Welcome to my GitHub repository! This is a collection of projects that I've worked on, both in class and personally, across various areas of programming, data science, and technology consulting. Each project showcases different skills and concepts I've learned and applied.
- Description: This project investigates how U.S. unemployment rate announcements impact the stock prices of three major ETFs: SPY, QQQ, and IWM. By analyzing daily trading data, the project aims to identify patterns in ETF performance around the time of these announcements and provide insights for investors on how to anticipate market movements.
- Key Concepts: Event study methodology, abnormal returns, economic indicators, market volatility, ETF performance, unemployment rate impact on financial markets.
- Technologies: Python, Pandas, Yahoo Finance API, Data Visualization (Infogram).

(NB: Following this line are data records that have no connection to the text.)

Computed properties of Re2S3Te (Pmn21)

This crystal was modelled from Mo2S3Te (Pmn21; itself made from MoS2 by substitution) by replacing Mo by Re.

We optimised the atoms and lattice with plane-wave rev-vdW-DF2 in VASP, keeping the symmetry.

Computing times, on virtual CPUs of a shared server
Method | k-points | One run
rev-vdW-DF2 (VASP) | 10×3×6 | 3.3 min on 8 CPUs
r2SCAN+rVV10 (VASP) | 10×3×6 | 7.6 min on 4 CPUs
One run is the wall time to compute the 12-atom cell from scratch, at fixed geometry with those k-points, plus any analysis of its bands, orbitals and charges, which differs between methods.

A machine-learned potential finds that this structure, once disturbed, distorts and gains at least 62 meV per atom. The density of states is a broadened average over interpolated bands, and can be 20% or more from the value at the Fermi level itself. The formation energy's elemental references include the S8 molecule.

Formation energy (eV/atom): rev-vdW-DF2 gives −0.237
Volume per atom (Å³): rev-vdW-DF2 gives 19.57
Density of states within 0.4 eV of E_F (states/eV per atom): rev-vdW-DF2 gives 0.79

It has no band gap in rev-vdW-DF2, and the states at the Fermi level are mainly Re d.

The crystal is orthorhombic (Pmn21). Its primitive cell in fractional coordinates:
a, b, c = 3.288, 12.946, 5.516 Å; α, β, γ = 90°, 90°, 90°
S 0.5 0.383 0.3307
S 0 0.1144 0.1676
S 0.5 0.6159 0.3326
S 0 0.3841 0.8326
S 0 0.617 0.8307
S 0.5 0.8856 0.6676
Re 0.5 0.0022 0.3334
Re 0 0.5009 0.1693
Re 0 0.9978 0.8334
Re 0.5 0.4991 0.6693
Te 0 0.8424 0.1665
Te 0.5 0.1576 0.6665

- Description: In this project, I aimed to predict the popularity of a song by analyzing both audio features and visual data. I focused on songs that have made it to the Billboard Global Top 200 chart as an indicator of popularity. Billboard's ranking system takes into account various factors such as online streaming, physical sales, social media engagement, and radio plays, making it a comprehensive measure of a song’s success.
- Key Concepts: I used data from Spotify to gather audio features (e.g., tempo, danceability) and from YouTube to collect video metrics (e.g., view count, like count). This combination of features reflects the multifaceted nature of what makes a song popular, beyond just its audio qualities.
- Technologies: Python, Spotify API, YouTube API, Billboard data, Data Visualization.
- Description: In this project, I focused on performing sentiment analysis on tweets written in Algerian Arabic, a language with limited NLP resources. Using a dataset from the "AfriSenti-SemEval 2023 Shared Task," I applied various machine learning models like Naive Bayes, SVM, Logistic Regression, Random Forest, LSTM, and a custom 2-step classification method to classify the sentiment of tweets as positive, neutral, or negative. The 2-step classification model achieved the highest accuracy at 70%.
- Key Concepts: Sentiment analysis, machine learning, natural language processing (NLP), 2-step classification, data augmentation, text preprocessing.
- Technologies: Python, Scikit-learn, TensorFlow, Aravec Embeddings, Hugging Face API.